Richard Socher
(Stanford University)
Tuesday, March 11, 4:30pm
Computer science 105
Great progress has been made in natural language processing thanks
to many different algorithms, each often specific to one
application. Most learning algorithms force language into simplified
representations such as bag-of-words or fixed-sized windows or require
human-designed features. I will introduce three models based on
recursive neural networks that can learn linguistically plausible
representations of language. These methods jointly learn compositional
features and grammatical sentence structure for parsing or phrase level
sentiment predictions. They can also be used to represent the visual
meaning of a sentence which can be used to find images based on query
sentences or to describe images with a more complex description than
single object names.
Besides the state-of-the-art performance, the models capture interesting
phenomena in language such as compositionality.

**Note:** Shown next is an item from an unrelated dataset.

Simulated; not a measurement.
{"formula": "Cd3(AsO4)2", "space_group": "P2_1/c", "property": "point defect", "of": {"defect": "Si on As's site", "site": ["As", "4e", 0.082, 0.6366, 0.8922]}, "method": {"name": "HSE06 supercell at one k-point, with the atoms held where r²SCAN left them after a search in PBEsol, and corrected for its size", "program": "VASP 6.6.1, with our DFT code for the band gap and the permittivities, and pydefect 0.10.1 for the correction", "known_error": "Only two deep acceptors' levels were checked, which were 0.06 and 0.13 eV deeper than measured; it binds localised holes less deeply than our study in r²SCAN, by up to 2 eV in the widest gaps."}, "notes": ["Only the nearest neighbours are listed, so longer bonds may be left out.", "The remaining notes are on the crystal's structure and ground state.", "The gap of an oxide of Zn, Cd, In or tetravalent Sn in r²SCAN is often half the real one."], "caution": "Some of these results are doubtful; see the notes after them.", "values": {"host_band_gap_eV": 3.5, "stable_charges": [0, -1], "further_charges_may_be_stable": true, "transition_levels": [{"charges": "0/-1", "above_valence_band_eV": 1.17, "below_conduction_band_eV": 2.33}]}, "structure": {"cell": {"a": 9.283, "b": 12.048, "c": 6.634, "beta": 98.36}, "sites": [["Cd", "4e", 0.0513, 0.1165, 0.1557], ["Cd", "4e", 0.2817, 0.0809, 0.666], ["Cd", "4e", 0.356, 0.692, 0.6305], ["As", "4e", 0.082, 0.6366, 0.8922], ["As", "4e", 0.3931, 0.0877, 0.187], ["O", "4e", 0.0764, 0.2043, 0.5972], ["O", "4e", 0.0787, 0.5669, 0.6697], ["O", "4e", 0.1204, 0.5624, 0.1089], ["O", "4e", 0.2115, 0.7345, 0.8759], ["O", "4e", 0.2644, 0.0761, 0.9812], ["O", "4e", 0.2921, 0.1341, 0.3617], ["O", "4e", 0.47, 0.5383, 0.7518], ["O", "4e", 0.477, 0.6813, 0.3457]], "relaxed_in": "r²SCAN", "starting_structure": "a measured one from the Crystallography Open Database"}, "ground_state": {"method": "r²SCAN", "program": "our DFT code", "energy_above_hull_meV_per_atom": 0, "magnetic_order": "none"}, "notes_on_the_results": {"notes": ["Charges from +1 to −1 were calculated, in a supercell of 104 atoms whose images lie 10.6 Å apart. There, at one mean-value k-point, away from Γ, VASP relaxed 13 defect structures with PBEsol, and then, with r²SCAN, the best at each charge that the defect held. A relaxation stops, often at its first step in the second functional, once it is predicted to gain under 4 meV more in the first or 8 meV in the second, and that gain is counted. One that runs out of steps may have up to 50 meV left. The size correction (after Kumagai and Oba) uses a static permittivity of 10.3 to 11.6 by axis. Of two sites it is on the one that is lowest at a charge of −1, by 0.06 eV in PBEsol. Its other charges were started only there, and on another site its levels may differ.", "VASP then ran HSE06 on two of the defect's structures and on the perfect cell, with the atoms held. Those are the states that were stable in r²SCAN or might become so, and the hybrid hasn't tested any other charge. The valence-band top is the perfect cell's highest level, moved by r²SCAN's step from its k-point to the true top, and the gap of 3.5 eV is HSE06's by our DFT code.", "As the Fermi level rises through the gap, the defect's charge goes from 0 to −1. (0/−1) lies 1.17 eV above the valence-band top and 2.33 eV below the conduction-band bottom. No positive state was found to be stable in the gap (but no starting structure put a second hole into the first one's distortion).", "Counting from the valence-band top, the study from r²SCAN's energies, in the same gap, has (0/−1) at 1.64 eV. That study's energy at a charge of 0 isn't plain r²SCAN's, whose self-interaction tends to spread a carrier. The trapped hole's energy is taken from its orbital, as calculated in the same structure without that carrier.", "At a charge of −1, it has 4 O at 1.63 Å, where As had 4 O at 1.69 Å. At a charge of 0, with one unpaired electron and 68% of the atoms' spin on one O, it has 4 O at 1.61 to 1.68 Å, where As had 4 O at 1.69 Å.", "At a charge of 0, HSE06 leaves a force of 0.8 eV/Å, net of any in the perfect cell, on an atom, so that state might gain up to some tenths of an eV by relaxing. With self-interaction taken out, the study in r²SCAN traps a hole 1.64 eV from the valence-band top, at a charge of 0. Methods can differ by half an eV or more on such a carrier, even on one structure.", "At a charge of +1, r²SCAN's own state would be stable. It is left out, since this method can't put a further hole's energy on the same footing as the trapped first one's, so the defect may well turn positive.", "HSE06 often makes so wide a gap too narrow, by a few tenths of an eV or, in the widest, by over 2 eV, so levels may lie further from one edge or both than is given, and one just inside the true gap may be missed."]}, "run_times": {"this_property": ["Our DFT code, r²SCAN single point (52 atoms, 12 k-points): 28 s on 4 vCPUs (AMD EPYC).", "Our DFT code, HSE06 single point with band energies (52 atoms, 12 k-points, bands at 1 k-point): 5.1 min on 32 vCPUs (AMD EPYC).", "Our DFT code, r²SCAN single point with band energies (52 atoms, 45 k-points, bands at 4 k-points): 31 s on 16 vCPUs (AMD EPYC).", "Our DFT code, r²SCAN DFPT Γ-point phonons, permittivity and Born charges with their ground state (52 atoms, 24 k-points, further k-points of its own for the field's response): 10 min on 16 vCPUs (AMD EPYC).", "pydefect, finite-size charge corrections, 22 runs: 2 to 4 s each on 4 vCPUs (AMD EPYC), summing to 58 s.", "Its runs, timed or not, include those on the perfect crystal, and the semilocal search for the defect's structures."]}}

For instance, people
easily see that the "with" phrase in "eating spaghetti with a spoon"
specifies a way of eating whereas in "eating spaghetti with some pesto"
it specifies the dish. I show that my model solves these prepositional
attachment problems well thanks to its distributed representations. In
sentiment analysis, a new tensor-based recursive model learns
different types of high level negation and how they can change the
meaning of longer phrases with many positive words. They also learn that
when contrastive conjunctions such as "but" are used the sentiment of
the phrases following them usually dominates.
Richard Socher is a PhD student at Stanford working with Chris Manning and Andrew Ng. His research interests are machine learning for NLP and vision. He is interested in developing new deep learning models that learn useful features, capture compositional structure in multiple modalities and perform well across different tasks. He was awarded the 2011 Yahoo! Key Scientific Challenges Award, the Distinguished Application Paper Award at ICML 2011, a Microsoft Research PhD Fellowship in 2012 and a 2013 "Magic Grant" from the Brown Institute for Media Innovation.